Anne Rice's Vampire novels and the Sleeping Beauty triology. The SB books were straight up erotica, with a vivid storyline but blantent sex, and very graphic sex to boot. The vampire novels could be looked at as a type of erotic novel in that there is a sensualness to it felt by the characters.
That said she is still one of my favorite authors. I am also a big fan of Marion Zimmer-Bradley the author of Mysts of Avalon as well as many other books. Mysts was a King Arthur story but it had some sexy scenes in it, and they fit the book as well as the storytelling of it. I have also read some books from newer authors, who seem to be putting more detail into sex scenes than every before.
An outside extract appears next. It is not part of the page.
With DFT (PBEsol), we obtain for MgScSi2 (space group P4/mmm) a bulk modulus of 83 GPa. With DFT (PBEsol), we obtain for tetragonal W2InSi3 (space group P4mm, tetragonal) a bulk modulus of 182 GPa. Calculations on rhombohedral Sc2Se3 (scandium sesquiselenide) (space group R-3c, rhombohedral) with PET-OMAD-S (machine-learned potential) yield a bulk modulus of 67 GPa. With DFT (PBEsol), we obtain for Mg3Sc3Rh2 (space group P-62m) a bulk modulus of 83 GPa. With PET-OMAD-S (machine-learned potential), we obtain for tetragonal Si7C (space group I-42m, tetragonal) a bulk modulus of 109 GPa. With HSE06 hybrid DFT, we obtain for trigonal In7SnPb (space group P312, trigonal) a bulk modulus of 42 GPa. With DFT (PBEsol), we obtain for trigonal CdZn2Te3 (space group P31m, trigonal) a bulk modulus of 46 GPa. With SevenNet-0 (machine-learned potential), we obtain for ZrTi3Si2Ge2 (space group Pm) a bulk modulus of 120 GPa. Calculations on SrGeF6 (space group Fm-3m) with SevenNet-0 (machine-learned potential) yield a bulk modulus of 51 GPa. Calculations on cubic TiIrCoAl (space group F-43m, cubic) with PET-OMat-S (machine-learned potential) yield a bulk modulus of 193 GPa. Calculations on monoclinic CdSbP (space group C2, monoclinic) with PET-MAD-S 1.6 (machine-learned potential) yield a bulk modulus of 37 GPa. With MACE-MPA-0 (machine-learned potential), we obtain for cubic HfV4W (space group F-43m, cubic) a bulk modulus of 205 GPa. Calculations on V6Mo (space group R-3) with DFT (PBEsol) yield a bulk modulus of 210 GPa. Calculations on tetragonal V2Ru3Cu (space group P4/mmm, tetragonal) with DFT (PBEsol) yield a bulk modulus of 262 GPa. With DFT (PBEsol), we obtain for K4SeSO6 (space group P3m1) a bulk modulus of 29 GPa. Calculations on BeCdHgSe3 (space group P3m1) with PET-OMat-S (machine-learned potential) yield a bulk modulus of 49 GPa.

One book I picked up actually shocked me at the language, with F bombs being dropped and slang terms for body parts being used. Not that I object to these things, but I wasn't expecting it when I first read it.
To me the sex scenes, whether in a labled erotic novel or in a regular novel, do not make the book. What makes a book for me good, is it's ability to transport me into those characters world...for me to feel what the characters are feeling...for me to completely lose the fact that I am reading a book! I want the words to transport, to come to life off the page and in my mind. If the sex scene is well written and fits the story, then it belongs there, detail and all. If it appears, like some movies do, to just be thrown in there for the sake of having a sex scene, then it does nothing for the book and shows that the writers wasn't all that good.
I am re-reading Mysts of Avalon for the fourth time, in hopes of picking up on some of her writing skills, but I find myself so drawn into the book that I can't focus on how the sentences are structured or what kind of wording is used! To me this is a sign of a great book, sex scenes and all.